Lululemon is one resilient retailer. While plenty of competitors are posting sales declines and blaming an unsettled economy, the athleisure brand continues to prove that when consumers love a brand, they’re not afraid to spend.

The Vancouver-based company’s latest financial results include a hefty 19% jump in revenue, with sales in the fiscal third quarter climbing to $2.2 billion, compared to $1.86 billion in the third quarter of last year. Comparable sales grew 13%. And net income came in at $248.7 million, down from $255.5 million in the year-ago period.

Direct-to-consumer revenue rose 18% and now accounts for 41% of total sales.

Both sales and profits exceeded analyst expectations.

Showing it’s not immune to pared-back consumer spending, Lululemon did offer a more subdued forecast than expected for the coming months, despite reporting a gangbuster start to the holiday season. That includes its best-ever results on Black Friday.



The company now expects an increase of between 13% and 14% in the fourth quarter of 2023, in the range of $3.14 billion to $3.17 billion. That includes a forecast of continued double-digit growth internationally, with sales in North America likely to advance in the high single digits.

In a conference call webcast for investors, Calvin McDonald, chief executive officer, elaborated on ways the company is combining community-building events and experiences with advertising, continually building market share.

He called out such brand activations as a massive three-day well-being extravaganza in China, which drew 12,000 guests and generated 3 billion impressions. A launch party with new partner Peloton in Chicago attracted 2,000 guests.

“We are taking multiple paths to building brand awareness and consideration across our global markets,” he said. “You can expect more of this type of marketing execution from us going forward," McDonald said.

Product innovations include Wundermost, a new collection of bodywear, which has met with “great initial response.”

The company cited slowing sales in men’s products in North America. “He is spending less in apparel in general,” he said. "We continue to put on market share.”

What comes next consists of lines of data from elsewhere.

Computed values

wollastonite-type calcium metagermanate, Ca-site Sc (site 3 of 3), 1 in 6; DFT (PBEsol); substitution energy 0.88 eV
fluorite protactinium dioxide; r2SCAN+D4; average DOS within approximately ±0.2 eV of the Fermi level 0.748 states/eV per atom; average electron speed at the Fermi level 2.284 10⁵ m/s
intermetallic CaZn3Ga [I4mm], (100) surface, 6.3 Å film; hybrid DFT (HSE06); average DOS within approximately ±0.2 eV of the Fermi level 0.435 states/eV per atom
intermetallic Ba2PtAl [R3m]; WC (remark: doubtful: it relaxed to a cell whose proportions differ from the given one's by over 8%); average DOS within approximately ±0.2 eV of the Fermi level 0.932 states/eV per atom; average electron speed at the Fermi level 2.946 10⁵ m/s
strontium telluride (SrTe3) [P-421m]; AM05; atomic volume 32.2 Å3/atom
ThCl4 (thorium tetrachloride) [I41/a]; hybrid DFT (HSE06); atomic volume 27.7 Å3/atom; vs experiment: ThCl4 (I41/amd): volume = 26.98 Å³/atom (diffraction)
Cd2Zn2S3Se [R3m], neutral Cd vacancy (site 1 of 2), 32-atom cell; SOGGA (remark: doubtful: the moment doesn't fit the electron count, so bands are partly filled on this k-mesh); computed widest DOS gap near the Fermi level EF 1.125 eV; computed energy gap between occupied and unoccupied states 0.000 eV
In3GaPAs3 [P3m1]; DFT (PBEsol); computed energy gap between occupied and unoccupied states 0.000 eV
intermetallic Hf5Fe4Zn [P4/mmm], (110) surface, 8.8 Å film; hybrid DFT (HSE06); work function φ 4.37 eV
CaNi4Al8 [C2/m], neutral H interstitial, 26-atom cell, from the pure elements; hybrid DFT (HSE06) (remark: doubtful: it includes the strain energy of another functional's geometry); E_f 0.23 eV
intermetallic Fe3Pd5 [P4/mmm], (110) surface, 3.8 Å film; DFT (PBEsol); surface energy 2.08 J/m^2
La2Zn2AlIn [Cm]; DFT (r2SCAN); bulk modulus 56 GPa
hafnium rhodium arsenide (HfRhAs) [Pnma], As-site Si, 1 in 8; r2SCAN+SOC; average DOS within approximately ±0.4 eV of the Fermi level 0.325 states/eV per atom
PdSi3P4 [I-42m], Si-site Ge (site 2 of 2), 1 in 12; DFT (r2SCAN); computed widest DOS gap near the Fermi level EF 0.502 eV; computed energy gap between occupied and unoccupied states 0.502 eV
PbCdSn2S4 [Pm], neutral S vacancy (next to 4 Pb and 2 Sn), 32-atom cell; hybrid DFT (HSE06); computed energy gap between occupied and unoccupied states 0.222 eV
intermetallic Ti2AgAl3 [P3m1], neutral Al antisite on the Ag site, 24-atom cell; AM05; average DOS within approximately ±0.4 eV of the Fermi level 0.716 states/eV per atom
zirconium aluminum boride (ZrAl17B36) [R-3m]; MS2; average DOS within approximately ±0.4 eV of the Fermi level 0.107 states/eV per atom
Ti7GaN2 [Fm-3m], P substituting for N, 1 in 8; hybrid DFT (HSE06) (remark: doubtful: it includes the strain energy of another functional's geometry); substitution energy 3.25 eV
intermetallic Ta3WMn2 [P4/mmm], (101) surface, 11.7 Å film; DFT (PBEsol); work function φ 4.27 eV
intermetallic HfZrAu2 [P4mm]; DFT (r2SCAN); atomic volume 19.6 Å3/atom
β-LFP; WC; largest atomic spin magnetic moment 3.638 μB; vs experiment: LiFePO4 (Pnma): ordered moment = 4.09 μB (for Fe)
Sr2RuPt3Ge4 [P-4m2]; hybrid DFT (HSE06); average DOS within approximately ±0.4 eV of the Fermi level 0.329 states/eV per atom
intermetallic Ni2AuSn2 [P3m1], (11-20) surface, 6.4 Å film; DFT (LDA); work function φ 4.61 eV
NaCdSbS3 [C2/c], (110) surface, 8.5 Å film; DFT (r2SCAN); surface energy 0.38 J/m^2
RaBiO2I [Cmcm], I-site Se, 1 in 8; hybrid DFT (HSE06); computed widest DOS gap near the Fermi level EF 2.167 eV; computed energy gap between occupied and unoccupied states 1.476 eV; net magnetic moment of the simulation cell (spin only) 1 μB
chalcopyrite-type CuPN2, Cu-site Be, 1 in 8; DFT (LDA); computed widest DOS gap near the Fermi level EF 1.455 eV; computed energy gap between occupied and unoccupied states 0.000 eV
filled skutterudite BaFe4Sb12, Fe-site Cr, 1 in 8; DFT (PBEsol); average DOS within approximately ±0.4 eV of the Fermi level 0.703 states/eV per atom; near-EF spin polarization -37.19 %; net magnetic moment of the simulation cell (spin only) 5.645 μB; largest atomic spin magnetic moment 2.627 μB
Pt2AlIn2 [Cm]; HISS; average DOS within approximately ±0.4 eV of the Fermi level 0.179 states/eV per atom
PuBi [Fm-3m], (110) surface, 11.1 Å film; DFT (LDA) (remark: not the ground state); average DOS within approximately ±0.2 eV of the Fermi level 5.726 states/eV per atom; near-EF spin polarization 94.28 %; largest atomic spin magnetic moment 5.299 μB
intermetallic CoNiCuAl2 [P3m1]; hybrid DFT (HSE06); average DOS within approximately ±0.2 eV of the Fermi level 0.353 states/eV per atom
intermetallic Fe3Pt [P63/mmc], (0001) surface, 14.9 Å film; DFT (r2SCAN); average DOS within approximately ±0.2 eV of the Fermi level 0.794 states/eV per atom; near-EF spin polarization -70.45 %; largest atomic spin magnetic moment 3.172 μB
HfSn2S4Se2 [C2/m], nanosheet, 1 layer; rVV10; reciprocal of the direction-averaged inverse hole effective mass 0.228 m_e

Lululemon tested TV advertising for men in the U.S. with a campaign focused on its ABC bottoms. “We are encouraged by the early results and the buzz created by this targeted investment, and we plan to continue the campaign next year,” added McDonald.

Lululemon’s enviable results “showcase the persistent underlying growth potential and economic resiliency of Lululemon,” writes Brian Nagel, who follows the company for Oppenheimer.

He continues to rate the company as likely to outperform peers, saying the latest numbers demonstrate “an increasingly established, yet still up and coming, omnichannel-enabled, merchandising-led disruptor within athleisure, and apparel broadly.”